I was in desperate need of a new one - one of the zips on the old one no longer worked and I was running out of space. As you can see, I've managed to get a whole lot more in - all my pots, compost and mulches are in, along with a number of plants. Most importantly, the greenhouse has been able to accommodate José Cuervo, the Agave tequilana.


I was allowed to assemble it before Christmas to get the Agave in, but I'm a little worried that it's too late. We had a bit of snow 10 days ago, and although I shoved a bit of fleece over the top to protect José I've spotted a bit of leaf damage. The temperature hasn't been below -4°C in the Tropic of Isleworth, so I have everything crossed that I got the chap into shelter in time.

We just couldn't get the Agave indoors again this year - it's grown a fair bit, and both of us are trying to save our backs from any further injury. What say you in the blogosphere - will José be alright in the greenhouse until March or so?

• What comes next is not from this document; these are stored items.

DFT results

Compound & Space group & Case & Theory & Remark & Result \\
\hline
amorphous InGaZnO4 & - & O atom (bonded to 1 In, 2 Ga and 1 Zn; 3.14 Å from the defect) at an O vacancy (charge 0; the missing O was bonded to 1 In, 1 Ga and 1 Zn; nearest metals Zn at 1.7 Å, Ga at 1.7 Å, In at 2.5 Å, Ga at 2.6 Å and In at 2.9 Å) & r2SCAN & such values missed their lab check; a learned potential made the glass; includes a lasting rearrangement of the glass & ¹⁷O quadrupolar coupling constant C_Q 3.13 MHz; ηQ 0.70 \\
Si-decorated (11-23)[1-100] symmetric tilt grain boundary in hcp Ru & - & on Ru sites, solute coverage 3.63 atoms/nm² & r2SCAN + Landauer transport & this method missed its lab check on pure metals' clean boundaries; the solute changed the boundary's structure; may not be converged & change in specific resistance relative to the clean grain boundary 0.169 fΩ m²; specific resistance (resistance × area) 0.819 fΩ m²; 1 − T̄ (T̄ = mean electron transmission probability) 58.8 %; Landauer conductance per unit cross-sectional area 0.7178 ×10¹⁵ S/m² \\
α-cristobalite SiO2(101) at a hydroxyl coverage of 4.9 nm⁻² (one OH per silanol Si) & - & reaction O-WF5* + H → O-WF4* + HF (ligand's removal by a hydrogen atom; following O-H* + WF6 → O-WF5* + HF; the grafted W is bonded to one O of the surface), in-plane supercell area of 1.63 nm² & r2SCAN+rVV10 & charges from the smooth valence density & atoms-in-molecules (Bader) charge on the reacting tungsten in the activated complex 3.27 e; atoms-in-molecules (Bader) charge on the reacting fluorine in the activated complex -0.62 e; atoms-in-molecules (Bader) charge on the reacting hydrogen in the activated complex 0.19 e \\
adsorbate-free Mo(110) & - & C atom (bonded to 3 H and C) of intact adsorbed BuNH2, adsorbate coverage of 0.89 per nm² & r2SCAN ΔSCF on r2SCAN+rVV10 geometries & its lab check passed, but had no case like this; the hole is probably overscreened in this small cell & C 1s core-level binding energy relative to EF (calibrated against one experimental peak) 284.96 eV \\
initially bare Al(100), after adsorbing 18.9 H per nm² & - & 1.27 nm² cell & RPBE//r2SCAN+rVV10 & r2SCAN+rVV10 missed its lab check on level shifts & Φ 4.09 eV; Δφ vs. the unmodified surface -0.15 eV \\
corundum-type gallia & - & Bi atom occupying a Ga lattice site & r2SCAN & - & Bader charge of the Bi atom in charge state +2 2.63 e; Bader charge of the Bi atom in charge state +1 2.25 e; Bader charge of the Bi atom in charge state 0 1.99 e \\
amorphous InGaZnO_x (In/Ga/Zn molar ratio 1/3/6) & - & O atom (bonded to 1 In and 2 Zn; to 1 In and 3 Zn without the defect; 3.48 Å from the defect) at an O vacancy holding two H (charge +2; as one H on metal and a hydroxyl; the missing O was bonded to 1 In, 1 Ga and 2 Zn; nearest metals Ga at 1.9 Å, Zn at 2.0 Å, Zn at 2.2 Å, In at 3.1 Å and Ga at 3.5 Å) & r2SCAN & not checked against measurements; a learned potential made the glass; without the cell's charged background, about 0.2 eV higher per unit of positive charge; with the core hole its sign may differ & initial-state contribution to the O 1s binding energy shift from the average over O atoms in the defect-free film 0.53 eV; O 1s binding energy shift in the initial-state approximation, relative to the same atom without the defect 0.06 eV \\
bulk Ge (Fd-3m) containing As_Ge defects at a site fraction of 1.85% (8.1×10²⁰ cm⁻³) & - & neutral dopants arranged periodically, fixed undoped r2SCAN cell, without spin-orbit interaction, Ec evaluated at L & TASK on r2SCAN geometries & not checked against measurements & EF − EC (rigid-band approximation, undoped host at the same electron concentration) 0.458 eV; Fermi-level density of states N(EF) for the same number of electrons in rigid host bands 3.9e+21 per eV per cm³ \\
gas-phase dissociation AlMe2(OSiMe3) → AlMe2 + OSiMe3 & - & - & r2SCAN-D4//ωB97X-D3(BJ) & not checked against measurements & 0 K bond dissociation energy 5.60 eV \\
Sn–O bond cleavage in Sn(OH)3-OSn(OH)3 (a cluster model of SnO2) by H2PO4⁻ in aqueous solution & - & explicit solvation by 3 further H2O, 1 mol dm⁻³ etchant, mechanism in which the metal first coordinates the new ligand & r2SCAN-D4/SMD//B3LYP-D4 & this method missed its lab check; includes the metal's uptake of water; the metal may hold too few waters; forms with a further bridge, which can be much lower, were left out & free energy of the pre-reaction complex with respect to the isolated reactants at 25 °C -66.9 kJ mol⁻¹; Gibbs free energy of the first transition state (Sn-O bond formation) relative to the separated reactants at 25 °C -59.9 kJ mol⁻¹; relative free energy of the pre-cleavage intermediate carrying a new non-aqua ligand on the metal (25 °C, sum of isolated reactants set to zero) -116.9 kJ mol⁻¹; Gibbs energy of the Sn–O cleavage transition state (TS2) at 25 °C measured from the reactants at infinite separation -77.3 kJ mol⁻¹; Gibbs free energy of the product complex relative to the separated reactants at 25 °C -83.6 kJ mol⁻¹ \\
Si(111) whose top-layer Si atoms each carry one Cl & - & removal of one surface atom as SiCl(g), surface area of 1.15 nm² per cell & RPBE//r2SCAN+rVV10 & not checked against measurements; an upper bound & E_removal (easiest site found, any ligands from the surface) 4.87 eV \\
polar orthorhombic (Pca21) ZrO2 with Gd on 6.25% of the cation sites and Ta on 6.25% of the cation sites & - & stress-free, one quasi-random Zr28Gd2Ta2O64 cell, single domain, axis 1 the long one and 3 along the polarization as counted from fluorite & r2SCAN+rVV10 & - & piezoelectric tensor component e33 at fixed internal coordinates 0.66 C/m2; internal-strain contribution to the piezoelectric constant e33 -2.42 C/m2; elastic constant C33 without internal-strain relaxation 421 GPa \\
gas-phase ion-pair formation e⁻ + TiCp2Me → TiCp2⁺ + CH3⁻ + e⁻ & - & - & r2SCAN-D4//ωB97X-D3(BJ) & not checked against measurements & Eth (thermochemical, 0 K) 7.92 eV \\
cyclo[C(CH3)CH2CH2CH2CH]* on Ir(111) & - & - & detailed balance with unit sticking on r2SCAN+rVV10//rev-vdW-DF2 & the same calculation in rev-vdW-DF2 missed its lab check on binding energies & log10 k_des (s⁻¹) at 200 °C 0.1; log10 k_des (s⁻¹) at 300 °C 3.3; log10 k_des (s⁻¹) at 400 °C 5.6 \\
amorphous InGaZnO_x (In/Ga/Zn molar ratio 3/1/2) & - & O atom (bonded to 3 In at 1.99 to 2.19 Å), quenched sample no. 4, free of defects & r2SCAN with semicore states & such values missed their lab check; a learned potential made the glass & ¹⁷O quadrupolar coupling constant C_Q -5.13 MHz \\
W(CO)6 adsorbed on bare Rh(111) & - & coverage 1.01 per nm², intact & r2SCAN+rVV10 & this method missed its lab check; at best metastable, as a reacted form is lower in r2SCAN+rVV10 & adsorption energy (negative if bound) -0.64 eV \\
Al2Ca & Fd-3m & stoichiometric crystal & r2SCAN + transition-state theory with r2SCAN vibrations & this method missed its lab check on diffusion in compounds; a lower path may exist & Ea(Df.u., 300 °C) for net transport of whole formula units, non-tracer 2.16 eV; log10 of the mass-transport (not tracer) diffusion coefficient of whole formula units in cm²/s at 100 °C -30.7; log10 of the mass-transport (not tracer) diffusion coefficient of whole formula units in cm²/s at 300 °C -20.5; log10 of the mass-transport (not tracer) diffusion coefficient of whole formula units in cm²/s at 400 °C -17.7; pre-exponential term in the Arrhenius fit of the net-transport diffusivity of entire formula units (not a tracer diffusivity) 0.03 cm²/s; activation volume describing the pressure dependence of the net-transport, non-tracer diffusivity of entire formula units 1.50 atomic volumes \\
nickel monoaluminide & Pm-3m, #221 & bound Br–vacancy pair, with the vacancy on the Ni site,, Br with 8 Al and 6 Ni neighbors, incl. vacancy formation, μ_Br from HBr with H2 released, μ_Ni from pure Ni & RPBE on rescaled r2SCAN geometries & not checked against measurements & E_sol (no ZPE) 5.25 eV; ΔE_sol (with r2SCAN ZPE correction) 5.25 eV \\
Mg2Tl & P-62m, #189 & cell and coordinates from the r²SCAN meta-GGA & r2SCAN+SOC + Boltzmann transport with a constant relaxation time & the same calculation in r2SCAN missed its lab check on Hall coefficients for a constant mean free path; a component's sign depends on the scattering that is assumed & ordinary RH (B ∥ a, B → 0, 295 K) 0.538 ×10⁻¹⁰ m³/C; low-field ordinary Hall coeff. (295 K, B ∥ c, n-type negative) -1.72 ×10⁻¹⁰ m³/C; ordinary Hall coefficient R0 in the weak-field limit at 295 K, averaged over directions (negative for electron-like carriers) -0.215 ×10⁻¹⁰ m³/C \\
SiClF3* → SiF3* + Cl* on Ni/Si-terminated NiSi(111) & - & - & harmonic transition-state theory on RPBE//rev-vdW-DF2 & the reactant is unbound in this method, so this means little & log₁₀ of the forward rate constant kf (s⁻¹) at 200 °C 4.8; log₁₀ of the forward rate constant kf (s⁻¹) at 300 °C 6.0; log₁₀ of the forward rate constant kf (s⁻¹) at 400 °C 6.9 \\
bond cleavage in Mo(NH)I* yielding MoNI* and H* on the Mo/N-terminated (001) facet of β-phase Mo2N & - & - & RPBE//rev-vdW-DF2 & this method puts whole depositions too far uphill; the program warned about an electronic state & reaction energy E_rxn, non-interacting separate adsorbates -0.06 eV \\
amorphous Ta2O5 & - & reaction Ta-O + HF → Ta-F + H-O of one molecule with one Ta-O bond, at one 2.06 Å bond picked for a low transition state, with the attacked Ta bonded to 5 O, and the leaving O to 2 Ta at an angle of 139° to the bond & PBE0-D3(BJ) on r2SCAN+rVV10 geometries & barely checked against measurements; a learned potential made the glass; other bonds change too; probably about 0.2 eV too low, to judge by coupled cluster on molecules; the search is unsure in glasses with a metal; includes the molecule's move from another atom, where it may react more easily; next to no barrier is left with zero-point energy; the attacked bond doesn't fully break & Ea (from the molecule's lowest state next to the bond) 0.04 eV \\
gas-phase reaction SiH3(NEt2) → SiH(NEt2) + H2 & - & - & transition-state theory on PBE0-D3(BJ) & not checked against measurements & lg(k∞/s⁻¹) at T = 200 °C -13.4; lg(k∞/s⁻¹) at T = 300 °C -8.7; lg(k∞/s⁻¹) at T = 400 °C -5.4 \\
clean Si(001)-2×1, with one Ga atom in the nearest like top site that isn't bonded to the site & - & reaction PH3(g) → PH2* + H* (dissociative adsorption) at the two atoms of one dimer (bare Si and bare Si), 2.36 nm² cell & rev-vdW-DF2//r2SCAN+rVV10 & not checked against measurements; the adsorbed state is at another site & pre-reaction adsorption energy, negative when bound -1.14 eV \\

All we managed to bring in for winter was Zamia furfuracea, Encephalartos princeps and Asplenium bulbiferum. Everything else has been left outside, either fleeced or ignored. Still, a dead plant is but a space ready to be filled with a new one in the spring...

Sunday, 13 December 2009

The Festive Season's Forgotten Victims

It's Christmas in less than two weeks' time, and turkeys all over the British Isles are starting to get nervous.


There is rarely any shortage of jokes acknowledging the humble turkey's ultimate sacrifice for our dinner plates. But what of the conifers?

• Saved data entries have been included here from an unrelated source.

Simulation summary

crystal	case	method	remark	intensity-weighted mean harmonic frequency [cm^-1]	0→1 transition wavenumber (Morse oscillator estimate) [cm^-1]	harmonic band position after H → D exchange [cm^-1]
H-passivated Si(110) surface with one H bonded to each top-layer Si	band of the Si-H stretch of SiH bonded to three Si (4 modes per cell) at the reacting site after the step Si-H* + MoO2Cl2 → Si-MoO2Cl* + HCl, 1.3 nm² surface cell	r²SCAN+rVV10	the product may have lower forms	2170	2091	1560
| compound | space group | functional | calculated widest gap near the Fermi level [eV] | calculated gap between filled and empty levels [eV] |
|---|---|---|---|---|
| Hf5N8Si | #216 | PBEsol | 0.973 | 0.973 |
| Ge3N4 (trigermanium tetranitride) | #220 | PBEsol | 1.879 | 1.879 |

* α-cristobalite SiO2(101) with 4.9 NH2 per nm², reaction N-H* + MoCl5 → N-MoCl4* + HCl, 1.63 nm² cell, gas at 10 Pa: transition-state theory on optB88-vdW//r2SCAN+rVV10 (remark: r2SCAN+rVV10 missed its lab check on sticking probabilities; the slab has a lower form; the surface is metastable, as it has a lower form) Ea(from adsorbed state, 250 °C) in the Arrhenius rate law 0.48 eV, log10 of the rate constant from the adsorbed state in s⁻¹ at 250 °C 7.7, log10 of the reactive sticking probability at 250 °C 0.0
* Si(OSiH3)(NH2)2-NHSiH3 + HF2⁻ reaction in water (Si–N cleavage, silicon oxynitride cluster model), 3 further explicit waters, etchant at 1 mol/L, associative path: PBE0-D3(BJ)/SMD//B3LYP-D4 (remark: this method missed its lab check; the change with temperature is unreliable; probably overstates the barrier, as another protonated group would leave first; ωB97M-V's Si-N barriers are far below those from measured etch rates) lg(k/s⁻¹) per bond from Eyring theory at 80 °C and c(etchant) = 1 mol/L 1.1
* amorphous Si3N4 film surface with NH2 and NH site densities of 4.3 and 4.3 nm⁻², respectively, reaction N-H* + MoCl5 → N-MoCl4* + HCl at a full inhibitor layer of CF3C2H4SH (bound by CF3C2H4SH + NH2* → C3H4SF3* + NH3; 3.4 per nm²), 1.16 nm² cell: r2SCAN+rVV10 (remark: not checked against measurements; from a constrained structure, not a true saddle; its edge-sharing tetrahedra may be unusually reactive; one patch of a glass that a learned potential made; the slab has a lower form) transition-state energy relative to the separated reactants 0.68 eV, Ea from the adsorbed state 1.35 eV, ETS(inhibited) − ETS(uninhibited), each at its best site 1.68 eV
* otherwise H-terminated Si(001)-(2×1) with nonrebonded SB steps, reaction AsH3(g) → AsH2* + H* (dissociative adsorption) at two neighbouring atoms of a step's edge (bare Si and bare Si), 4.73 nm² cell: HSE06-D3(BJ)//r2SCAN+rVV10 (remark: not checked against measurements) E_ads of the unreacted molecule (negative = bound) -0.91 eV, reaction energy from separated reactants to product -2.75 eV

I confess to getting a bit nervous at this time of year, as I'm sure the owners of pet turkeys and chickens do. Will my beloved Wollemia nobilis be nicked by some feckless youths and turned into a Christmas tree? It would look really rubbish - I know because I put baubles on it the year it spent the winter indoors, and the branches are just not rigid enough to take the weight. I have a friend who threatens to hold my Wollemi pine to ransom if I so much as dare decorate the Agave tequilana like I did last year.

So I empathised completely with Randall Hitchin at the University of Washington Botanical Garden, grieving for the theft of a rare tree, Keteleeria evelynia. No doubt the thieves who cut down the tree had no idea of its botanical significance, and apparently it won't even look like a "proper" Christmas tree, on account of its open, sparse branches.

This year my Wollemia is still fleeced up for the winter - not because it isn't hardy (it's been through 18 ice ages!), but to provide some disguise as our garden is overlooked by a public car park and I don't want it catching someone's eye over the next fortnight!

Friday, 4 December 2009

Magnolia Or No Magnolia?

I have very kindly been given a plant by a friend. He has identified it as Magnolia grandiflora, but I'm not so sure. I have a M. grandiflora, and it doesn't look particularly like the new plant.


So on the left is a leaf from the definite M. grandiflora, and on the right is a leaf from the new plant.


And on the right is the M. grandiflora, and on the left and middle are the new plant.

They don't look very much like each other do they? Any thoughts?